Look through the entries below and extract exactly the lines from the one containing "volume: 14.5 Å³/atom" through the one containing "The In_Ga defect", ends included.

▬▬▬▬▬▬▬▬▬▬

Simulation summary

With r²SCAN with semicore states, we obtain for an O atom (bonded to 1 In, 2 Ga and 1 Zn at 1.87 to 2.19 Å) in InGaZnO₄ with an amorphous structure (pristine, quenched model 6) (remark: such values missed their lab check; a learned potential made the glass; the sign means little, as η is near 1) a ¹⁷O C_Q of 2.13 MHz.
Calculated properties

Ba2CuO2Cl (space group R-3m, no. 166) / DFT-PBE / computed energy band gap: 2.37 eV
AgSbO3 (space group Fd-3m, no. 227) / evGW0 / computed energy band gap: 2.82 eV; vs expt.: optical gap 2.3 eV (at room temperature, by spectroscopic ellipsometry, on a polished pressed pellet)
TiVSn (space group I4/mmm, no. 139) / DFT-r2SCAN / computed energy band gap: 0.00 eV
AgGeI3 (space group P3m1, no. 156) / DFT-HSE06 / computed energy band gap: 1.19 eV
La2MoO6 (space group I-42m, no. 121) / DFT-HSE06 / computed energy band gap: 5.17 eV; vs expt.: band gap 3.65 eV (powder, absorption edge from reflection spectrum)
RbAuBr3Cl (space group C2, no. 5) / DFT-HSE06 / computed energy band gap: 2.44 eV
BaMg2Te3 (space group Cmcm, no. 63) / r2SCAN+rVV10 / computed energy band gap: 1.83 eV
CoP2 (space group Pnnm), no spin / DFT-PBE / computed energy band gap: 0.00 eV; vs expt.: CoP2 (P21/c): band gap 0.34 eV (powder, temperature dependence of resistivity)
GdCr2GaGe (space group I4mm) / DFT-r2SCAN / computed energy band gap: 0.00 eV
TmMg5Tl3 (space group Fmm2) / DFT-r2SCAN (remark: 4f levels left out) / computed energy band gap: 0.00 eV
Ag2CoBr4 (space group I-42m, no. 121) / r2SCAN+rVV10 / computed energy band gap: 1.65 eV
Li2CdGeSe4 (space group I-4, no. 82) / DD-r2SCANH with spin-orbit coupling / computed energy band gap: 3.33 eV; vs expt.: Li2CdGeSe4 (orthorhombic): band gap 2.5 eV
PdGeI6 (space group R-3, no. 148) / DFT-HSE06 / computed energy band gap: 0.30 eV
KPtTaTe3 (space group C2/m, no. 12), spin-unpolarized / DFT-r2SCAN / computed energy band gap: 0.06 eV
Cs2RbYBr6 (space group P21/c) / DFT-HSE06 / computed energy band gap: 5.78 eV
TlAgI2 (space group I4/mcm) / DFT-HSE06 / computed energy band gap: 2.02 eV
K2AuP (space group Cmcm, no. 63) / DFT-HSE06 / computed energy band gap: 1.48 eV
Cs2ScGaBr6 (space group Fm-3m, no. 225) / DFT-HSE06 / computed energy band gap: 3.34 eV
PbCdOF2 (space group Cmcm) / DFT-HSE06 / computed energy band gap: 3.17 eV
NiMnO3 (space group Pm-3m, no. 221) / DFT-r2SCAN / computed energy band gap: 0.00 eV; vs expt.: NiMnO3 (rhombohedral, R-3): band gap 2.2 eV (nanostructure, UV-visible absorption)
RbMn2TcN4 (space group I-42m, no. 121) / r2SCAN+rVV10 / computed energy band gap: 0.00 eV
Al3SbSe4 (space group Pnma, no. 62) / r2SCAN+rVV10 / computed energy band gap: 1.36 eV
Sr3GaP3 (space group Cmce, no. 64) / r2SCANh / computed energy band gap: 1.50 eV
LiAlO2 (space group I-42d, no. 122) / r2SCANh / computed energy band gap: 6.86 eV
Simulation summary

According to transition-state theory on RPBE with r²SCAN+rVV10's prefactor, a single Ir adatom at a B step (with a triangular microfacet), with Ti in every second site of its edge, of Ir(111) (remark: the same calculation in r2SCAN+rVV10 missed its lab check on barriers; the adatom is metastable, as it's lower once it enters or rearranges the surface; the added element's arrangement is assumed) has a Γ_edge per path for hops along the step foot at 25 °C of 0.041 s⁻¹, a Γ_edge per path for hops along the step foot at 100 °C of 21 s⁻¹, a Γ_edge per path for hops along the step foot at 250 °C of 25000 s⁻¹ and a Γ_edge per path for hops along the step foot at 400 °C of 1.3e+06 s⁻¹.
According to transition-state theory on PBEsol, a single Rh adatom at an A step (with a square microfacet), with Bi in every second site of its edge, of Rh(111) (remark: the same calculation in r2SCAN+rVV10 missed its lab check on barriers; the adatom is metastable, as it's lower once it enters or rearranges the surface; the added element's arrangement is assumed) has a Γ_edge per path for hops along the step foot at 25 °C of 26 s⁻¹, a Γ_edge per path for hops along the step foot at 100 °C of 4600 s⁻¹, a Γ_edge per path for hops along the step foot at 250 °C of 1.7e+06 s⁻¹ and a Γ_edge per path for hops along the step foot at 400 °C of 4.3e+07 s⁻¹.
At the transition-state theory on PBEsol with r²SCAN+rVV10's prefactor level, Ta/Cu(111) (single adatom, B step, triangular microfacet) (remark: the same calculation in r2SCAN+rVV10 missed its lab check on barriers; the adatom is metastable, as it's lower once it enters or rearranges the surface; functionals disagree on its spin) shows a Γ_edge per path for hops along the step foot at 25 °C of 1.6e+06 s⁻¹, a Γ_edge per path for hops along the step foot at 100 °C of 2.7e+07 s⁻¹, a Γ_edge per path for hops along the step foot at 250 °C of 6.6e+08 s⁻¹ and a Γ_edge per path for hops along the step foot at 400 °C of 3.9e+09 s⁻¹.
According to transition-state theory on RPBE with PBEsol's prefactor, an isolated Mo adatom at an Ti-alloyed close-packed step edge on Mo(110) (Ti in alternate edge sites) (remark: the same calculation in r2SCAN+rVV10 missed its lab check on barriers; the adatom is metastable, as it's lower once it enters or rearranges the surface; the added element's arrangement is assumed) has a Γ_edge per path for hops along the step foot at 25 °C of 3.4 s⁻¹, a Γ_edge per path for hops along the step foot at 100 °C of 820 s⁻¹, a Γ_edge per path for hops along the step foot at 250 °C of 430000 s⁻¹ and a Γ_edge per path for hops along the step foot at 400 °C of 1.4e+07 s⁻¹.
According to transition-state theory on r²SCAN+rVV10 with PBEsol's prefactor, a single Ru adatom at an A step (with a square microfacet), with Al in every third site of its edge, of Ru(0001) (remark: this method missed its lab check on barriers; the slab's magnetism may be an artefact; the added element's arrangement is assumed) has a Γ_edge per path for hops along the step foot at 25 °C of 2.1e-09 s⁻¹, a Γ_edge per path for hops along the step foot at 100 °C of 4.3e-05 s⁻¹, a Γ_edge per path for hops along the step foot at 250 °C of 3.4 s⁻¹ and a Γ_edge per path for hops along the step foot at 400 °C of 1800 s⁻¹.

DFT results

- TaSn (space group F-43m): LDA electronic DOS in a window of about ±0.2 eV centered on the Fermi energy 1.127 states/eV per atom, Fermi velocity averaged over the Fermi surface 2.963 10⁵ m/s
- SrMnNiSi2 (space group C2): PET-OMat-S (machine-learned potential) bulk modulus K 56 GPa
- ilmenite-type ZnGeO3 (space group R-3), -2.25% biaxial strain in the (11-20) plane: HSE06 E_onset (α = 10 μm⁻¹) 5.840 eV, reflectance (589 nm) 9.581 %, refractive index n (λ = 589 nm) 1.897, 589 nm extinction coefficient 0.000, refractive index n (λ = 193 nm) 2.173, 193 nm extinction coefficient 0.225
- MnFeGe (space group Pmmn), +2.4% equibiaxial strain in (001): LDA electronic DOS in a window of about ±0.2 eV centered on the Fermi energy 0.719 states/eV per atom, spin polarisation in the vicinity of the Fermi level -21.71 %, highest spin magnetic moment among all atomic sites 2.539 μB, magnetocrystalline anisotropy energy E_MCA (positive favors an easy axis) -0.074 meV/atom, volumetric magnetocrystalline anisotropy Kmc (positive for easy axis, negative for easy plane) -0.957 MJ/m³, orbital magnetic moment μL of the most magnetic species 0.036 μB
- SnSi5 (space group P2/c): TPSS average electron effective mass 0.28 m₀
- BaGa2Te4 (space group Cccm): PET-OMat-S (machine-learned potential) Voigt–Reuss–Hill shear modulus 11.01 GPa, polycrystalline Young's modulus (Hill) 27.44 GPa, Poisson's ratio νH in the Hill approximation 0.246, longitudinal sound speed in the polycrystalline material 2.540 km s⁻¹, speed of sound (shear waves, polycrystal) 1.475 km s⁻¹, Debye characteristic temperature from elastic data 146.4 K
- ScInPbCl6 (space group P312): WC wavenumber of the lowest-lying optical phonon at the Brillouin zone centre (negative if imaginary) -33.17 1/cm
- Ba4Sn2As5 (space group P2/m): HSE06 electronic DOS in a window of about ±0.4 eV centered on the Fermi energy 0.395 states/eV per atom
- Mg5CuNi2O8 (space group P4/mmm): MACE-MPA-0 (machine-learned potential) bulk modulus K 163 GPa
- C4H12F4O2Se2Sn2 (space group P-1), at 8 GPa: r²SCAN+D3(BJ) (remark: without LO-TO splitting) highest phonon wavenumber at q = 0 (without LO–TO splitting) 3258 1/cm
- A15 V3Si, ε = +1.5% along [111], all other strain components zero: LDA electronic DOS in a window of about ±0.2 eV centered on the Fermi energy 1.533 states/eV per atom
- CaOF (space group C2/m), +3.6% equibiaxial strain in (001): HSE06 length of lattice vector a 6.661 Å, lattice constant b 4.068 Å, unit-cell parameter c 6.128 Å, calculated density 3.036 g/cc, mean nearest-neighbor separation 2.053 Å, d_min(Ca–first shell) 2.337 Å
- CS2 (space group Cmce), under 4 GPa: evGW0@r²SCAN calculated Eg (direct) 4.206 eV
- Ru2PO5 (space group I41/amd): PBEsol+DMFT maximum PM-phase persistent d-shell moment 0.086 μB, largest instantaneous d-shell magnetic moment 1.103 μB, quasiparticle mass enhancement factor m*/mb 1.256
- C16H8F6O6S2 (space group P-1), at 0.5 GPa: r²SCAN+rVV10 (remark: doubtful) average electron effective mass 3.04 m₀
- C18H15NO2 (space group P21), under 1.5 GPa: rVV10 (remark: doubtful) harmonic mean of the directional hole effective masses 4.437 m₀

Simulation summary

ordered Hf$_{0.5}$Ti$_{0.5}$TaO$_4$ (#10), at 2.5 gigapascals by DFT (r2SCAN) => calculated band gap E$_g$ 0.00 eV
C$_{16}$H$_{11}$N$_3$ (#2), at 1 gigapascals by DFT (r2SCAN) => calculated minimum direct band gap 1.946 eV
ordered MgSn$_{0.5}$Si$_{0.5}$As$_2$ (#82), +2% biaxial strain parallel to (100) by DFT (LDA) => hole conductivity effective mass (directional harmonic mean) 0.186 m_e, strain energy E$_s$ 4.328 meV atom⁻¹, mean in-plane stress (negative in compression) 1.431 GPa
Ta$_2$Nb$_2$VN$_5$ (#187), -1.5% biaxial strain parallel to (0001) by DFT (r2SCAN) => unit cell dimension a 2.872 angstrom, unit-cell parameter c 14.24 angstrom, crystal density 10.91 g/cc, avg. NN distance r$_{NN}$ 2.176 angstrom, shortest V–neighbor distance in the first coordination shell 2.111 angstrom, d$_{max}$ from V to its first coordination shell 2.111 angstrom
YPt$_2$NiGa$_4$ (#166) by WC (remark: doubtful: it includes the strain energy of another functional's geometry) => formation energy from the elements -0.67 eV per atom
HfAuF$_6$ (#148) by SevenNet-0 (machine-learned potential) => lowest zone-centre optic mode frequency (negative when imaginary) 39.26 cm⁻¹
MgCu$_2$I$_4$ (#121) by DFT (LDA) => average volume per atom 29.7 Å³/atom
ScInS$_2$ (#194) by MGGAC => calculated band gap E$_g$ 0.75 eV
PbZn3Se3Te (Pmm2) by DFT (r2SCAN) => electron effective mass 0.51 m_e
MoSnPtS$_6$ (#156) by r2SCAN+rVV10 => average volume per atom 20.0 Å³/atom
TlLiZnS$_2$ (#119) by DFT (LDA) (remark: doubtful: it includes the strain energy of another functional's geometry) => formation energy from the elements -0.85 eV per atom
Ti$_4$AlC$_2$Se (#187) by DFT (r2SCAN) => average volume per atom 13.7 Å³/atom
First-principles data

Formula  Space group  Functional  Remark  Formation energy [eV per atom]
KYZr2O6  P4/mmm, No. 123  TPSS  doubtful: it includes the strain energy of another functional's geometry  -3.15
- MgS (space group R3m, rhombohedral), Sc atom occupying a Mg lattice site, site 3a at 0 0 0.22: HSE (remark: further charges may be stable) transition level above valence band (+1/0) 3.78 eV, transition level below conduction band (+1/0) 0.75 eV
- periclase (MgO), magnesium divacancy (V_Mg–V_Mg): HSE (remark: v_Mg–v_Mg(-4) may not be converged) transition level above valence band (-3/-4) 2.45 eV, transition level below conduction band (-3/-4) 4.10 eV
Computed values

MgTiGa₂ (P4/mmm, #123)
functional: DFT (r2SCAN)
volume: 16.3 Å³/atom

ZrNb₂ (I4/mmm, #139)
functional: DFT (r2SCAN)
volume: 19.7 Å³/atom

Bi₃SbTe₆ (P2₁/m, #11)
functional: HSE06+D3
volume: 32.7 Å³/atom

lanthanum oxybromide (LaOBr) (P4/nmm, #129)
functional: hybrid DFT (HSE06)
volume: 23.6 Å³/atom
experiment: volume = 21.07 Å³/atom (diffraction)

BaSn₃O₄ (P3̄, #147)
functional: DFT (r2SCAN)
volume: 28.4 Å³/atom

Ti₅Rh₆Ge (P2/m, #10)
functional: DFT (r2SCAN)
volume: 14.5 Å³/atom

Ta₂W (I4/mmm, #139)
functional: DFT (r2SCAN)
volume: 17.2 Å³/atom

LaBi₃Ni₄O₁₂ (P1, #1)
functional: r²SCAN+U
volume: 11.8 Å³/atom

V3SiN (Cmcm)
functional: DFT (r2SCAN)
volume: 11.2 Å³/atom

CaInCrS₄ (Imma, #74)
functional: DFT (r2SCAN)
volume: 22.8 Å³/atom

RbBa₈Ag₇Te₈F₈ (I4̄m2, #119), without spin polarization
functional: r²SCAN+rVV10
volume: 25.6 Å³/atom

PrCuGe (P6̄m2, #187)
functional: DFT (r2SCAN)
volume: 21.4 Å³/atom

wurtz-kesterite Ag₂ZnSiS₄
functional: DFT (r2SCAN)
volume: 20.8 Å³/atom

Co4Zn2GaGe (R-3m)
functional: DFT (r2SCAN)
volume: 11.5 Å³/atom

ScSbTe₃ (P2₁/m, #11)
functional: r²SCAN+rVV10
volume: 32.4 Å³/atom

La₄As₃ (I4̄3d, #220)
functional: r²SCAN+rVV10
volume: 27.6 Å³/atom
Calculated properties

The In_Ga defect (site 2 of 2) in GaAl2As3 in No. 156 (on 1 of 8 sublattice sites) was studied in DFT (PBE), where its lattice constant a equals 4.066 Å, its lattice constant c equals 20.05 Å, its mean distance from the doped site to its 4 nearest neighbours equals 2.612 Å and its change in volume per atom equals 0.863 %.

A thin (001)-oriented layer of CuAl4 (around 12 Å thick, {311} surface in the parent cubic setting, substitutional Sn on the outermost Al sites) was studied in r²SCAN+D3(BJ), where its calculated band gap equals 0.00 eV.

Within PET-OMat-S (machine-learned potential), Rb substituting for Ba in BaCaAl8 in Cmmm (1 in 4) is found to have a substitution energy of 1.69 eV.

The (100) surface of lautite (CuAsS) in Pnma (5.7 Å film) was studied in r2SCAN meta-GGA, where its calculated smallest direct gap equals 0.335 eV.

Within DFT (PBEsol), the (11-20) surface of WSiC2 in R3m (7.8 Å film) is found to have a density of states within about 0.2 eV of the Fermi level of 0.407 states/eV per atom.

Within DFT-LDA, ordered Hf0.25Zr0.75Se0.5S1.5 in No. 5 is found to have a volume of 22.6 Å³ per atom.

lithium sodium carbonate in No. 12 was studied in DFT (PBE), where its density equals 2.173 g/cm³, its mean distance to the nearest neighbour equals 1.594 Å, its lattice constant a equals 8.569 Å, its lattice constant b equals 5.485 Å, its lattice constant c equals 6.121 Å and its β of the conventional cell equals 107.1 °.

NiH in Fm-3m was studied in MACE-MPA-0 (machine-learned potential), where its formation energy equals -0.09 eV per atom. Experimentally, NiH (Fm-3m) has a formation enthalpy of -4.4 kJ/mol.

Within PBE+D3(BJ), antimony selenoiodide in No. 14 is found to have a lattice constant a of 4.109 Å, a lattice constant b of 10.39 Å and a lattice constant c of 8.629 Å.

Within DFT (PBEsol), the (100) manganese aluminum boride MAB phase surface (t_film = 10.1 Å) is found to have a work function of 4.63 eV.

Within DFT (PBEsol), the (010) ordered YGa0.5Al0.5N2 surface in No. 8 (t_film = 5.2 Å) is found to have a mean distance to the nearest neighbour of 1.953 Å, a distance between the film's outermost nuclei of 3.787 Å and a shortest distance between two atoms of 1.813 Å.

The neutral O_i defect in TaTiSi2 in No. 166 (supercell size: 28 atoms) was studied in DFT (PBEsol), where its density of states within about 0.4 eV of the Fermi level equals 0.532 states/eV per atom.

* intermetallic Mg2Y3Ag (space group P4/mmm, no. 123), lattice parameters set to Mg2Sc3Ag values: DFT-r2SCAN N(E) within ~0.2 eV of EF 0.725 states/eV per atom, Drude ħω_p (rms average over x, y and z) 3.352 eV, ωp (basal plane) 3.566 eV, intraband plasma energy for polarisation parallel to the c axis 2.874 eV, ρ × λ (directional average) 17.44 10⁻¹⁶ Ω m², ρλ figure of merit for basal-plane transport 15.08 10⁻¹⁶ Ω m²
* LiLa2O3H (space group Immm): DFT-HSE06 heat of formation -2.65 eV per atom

▬▬▬▬▬▬▬▬▬▬

» COMPLETED TASK
volume: 14.5 Å³/atom

Ta₂W (I4/mmm, #139)
functional: DFT (r2SCAN)
volume: 17.2 Å³/atom

LaBi₃Ni₄O₁₂ (P1, #1)
functional: r²SCAN+U
volume: 11.8 Å³/atom

V3SiN (Cmcm)
functional: DFT (r2SCAN)
volume: 11.2 Å³/atom

CaInCrS₄ (Imma, #74)
functional: DFT (r2SCAN)
volume: 22.8 Å³/atom

RbBa₈Ag₇Te₈F₈ (I4̄m2, #119), without spin polarization
functional: r²SCAN+rVV10
volume: 25.6 Å³/atom

PrCuGe (P6̄m2, #187)
functional: DFT (r2SCAN)
volume: 21.4 Å³/atom

wurtz-kesterite Ag₂ZnSiS₄
functional: DFT (r2SCAN)
volume: 20.8 Å³/atom

Co4Zn2GaGe (R-3m)
functional: DFT (r2SCAN)
volume: 11.5 Å³/atom

ScSbTe₃ (P2₁/m, #11)
functional: r²SCAN+rVV10
volume: 32.4 Å³/atom

La₄As₃ (I4̄3d, #220)
functional: r²SCAN+rVV10
volume: 27.6 Å³/atom
Calculated properties

The In_Ga defect (site 2 of 2) in GaAl2As3 in No. 156 (on 1 of 8 sublattice sites) was studied in DFT (PBE), where its lattice constant a equals 4.066 Å, its lattice constant c equals 20.05 Å, its mean distance from the doped site to its 4 nearest neighbours equals 2.612 Å and its change in volume per atom equals 0.863 %.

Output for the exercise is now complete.